Giphy has several methods for searching and finding GIFs which you can read about in their documentation. Today we’re just going to use the ‘translate’ endpoint because it’s the simplest one for our purposes. You can find the appropriate URL in their documentation by scrolling down here. What it tells us is that the correct URL is api.giphy.com/v1/gifs/translate and that it requires 2 parameters, your api_key and a search term. If you put it all together correctly (with YOUR API key) you should get something like this:

'https://api.giphy.com/v1/gifs/translate?api_key=YOUR_KEY_HERE&s=cats'
// of course we're searching for cats

Go ahead and try that URL (with YOUR API key) in a browser. If everything goes well you should get a relatively long string of data and no errors.

CORS

A side note before we start putting this into our code. For security reasons, by default, browsers restrict HTTP requests to outside sources (which is exactly what we’re trying to do here). There’s a very small amount of setup that we need to do to make fetching work. Learning about this is outside our scope right now, but if you want to learn a bit about it this Wikipedia article and this Javascript.info article are good starting points.

Whether or not you took the detour to learn all about Cross Origin Resource Sharing (CORS) the fix is straightforward. With fetch, you are able to easily supply a JavaScript object for options. It comes right after the URL as a second parameter to the fetch function:

fetch('url.url.com/api', {
  mode: 'cors'
});

Adding the {mode: 'cors'} after the URL, as shown above, will solve our problems for now. In the future, however, you may want to look further into the implications of this restriction.

Let’s do this

For now, we’re going to keep all of this in a single HTML file. So go ahead and create one with a single blank image tag and an empty script tag in the body.

• WHAT IS EXPECTED
According to the Giphy passage, which two parameters does the 'translate' URL require?

• PROVIDED RECORDS

First-principles data

At the DFT-PBEsol level, ZnTaVO6 (space group P1, triclinic) (biaxial ε∥ = +2%, (001) plane) (remark: without LO-TO splitting) shows a highest-frequency Γ mode without LO–TO splitting of 976 1/cm.
According to DFT-r2SCAN, Sn4PbS2Se3 (space group Imm2, orthorhombic) (at a pressure of 2 GPa) (remark: without LO-TO splitting) has a highest-frequency Γ mode without LO–TO splitting of 200 1/cm.
According to PET-OMAD-S (machine-learned potential), PbHg2ZnTe4 (space group R3m, rhombohedral) (remark: without LO-TO splitting) has a highest-frequency Γ mode without LO–TO splitting of 171 1/cm.
At the DFT-HSE06 level, K2Li2SeTe (space group P4mm, tetragonal) (remark: without LO-TO splitting) shows a highest-frequency Γ mode without LO–TO splitting of 350 1/cm.
At the DFT-PBEsol level, Au3Ga2B (space group Pmm2, orthorhombic) (remark: without LO-TO splitting) shows a highest-frequency Γ mode without LO–TO splitting of 403 1/cm.
According to DFT-PBEsol, AgInTe2 (space group P-4m2) (remark: without LO-TO splitting) has a highest-frequency Γ mode without LO–TO splitting of 171 1/cm. Measurements on AgInTe2 (I-42d) find a highest zone-centre phonon of 168 cm⁻¹ (far-infrared reflectivity).
At the MACE-MPA-0 (machine-learned potential) level, Ba2Zn2GeSn (space group P-6m2, hexagonal) (remark: without LO-TO splitting) shows a highest-frequency Γ mode without LO–TO splitting of 180 1/cm.
According to DFT-r2SCAN, K2HfCl2I4 (space group C2/m) (remark: without LO-TO splitting) has a highest-frequency Γ mode without LO–TO splitting of 295 1/cm.
At the r2SCAN+D3(BJ)-ATM level, Cs2NaTa3O9 (space group P-3m1) (remark: without LO-TO splitting) shows a highest-frequency Γ mode without LO–TO splitting of 842 1/cm.
According to DFT (LDA), CaIn3 (space group Fm-3m, cubic) (remark: without LO-TO splitting) has a highest-frequency Γ mode without LO–TO splitting of 164 1/cm.
At the DFT (LDA) level, Sr2AlVO6 (space group Fm-3m) (remark: without LO-TO splitting) shows a highest-frequency Γ mode without LO–TO splitting of 834 1/cm.
According to DFT-r2SCAN, InAl3As2Sb2 (space group R3m) (remark: without LO-TO splitting) has a highest-frequency Γ mode without LO–TO splitting of 365 1/cm.
At the DFT (LDA) level, zinc-blende gallium(III) arsenide (space group F-43m, cubic) (uniaxial [111] strain of +3.6%, laterally clamped) (remark: without LO-TO splitting) shows a highest-frequency Γ mode without LO–TO splitting of 264 1/cm. When unstrained GaAs (F-43m) is measured, the highest zone-centre phonon is 268.2 cm⁻¹ (far-infrared ellipsometry).
At the DFT-PBEsol level, IrB4 (space group R-3m, rhombohedral) (remark: without LO-TO splitting) shows a highest-frequency Γ mode without LO–TO splitting of 946 1/cm.
At the DFT-PBEsol level, SrCaAuAg (space group F-43m, cubic) (remark: without LO-TO splitting) shows a highest-frequency Γ mode without LO–TO splitting of 168 1/cm.
At the DFT-r2SCAN level, MgBeZn2Te4 (space group R3m, rhombohedral) (biaxial ε∥ = -2.4%, (10-10) plane) (remark: without LO-TO splitting) shows a highest-frequency Γ mode without LO–TO splitting of 485 1/cm.
At the HSE06+D3 level, 2H-WSe2 (space group P63/mmc) (+4.5% shear strain between [11-20] and [0001]) (remark: without LO-TO splitting) shows a highest-frequency Γ mode without LO–TO splitting of 323 1/cm. When unstrained WSe2 (P63/mmc) is measured, the highest zone-centre phonon is 310 cm⁻¹ (resonant Raman scattering).
According to DFT-PBEsol, Ta6CN5 (space group P-31m, trigonal) (remark: without LO-TO splitting) has a highest-frequency Γ mode without LO–TO splitting of 744 1/cm.
At the DFT-PBEsol level, B4PAsSb2 (space group R3m) (+0.5% uniaxial strain along [11-20]) (remark: without LO-TO splitting) shows a highest-frequency Γ mode without LO–TO splitting of 758 1/cm.
At the EAM (force field) level, γ-titanium monoaluminide (uniaxial [001] strain of -2%) (remark: without LO-TO splitting) shows a highest-frequency Γ mode without LO–TO splitting of 425 1/cm.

• ANSWER AREA
Your api_key and a search term.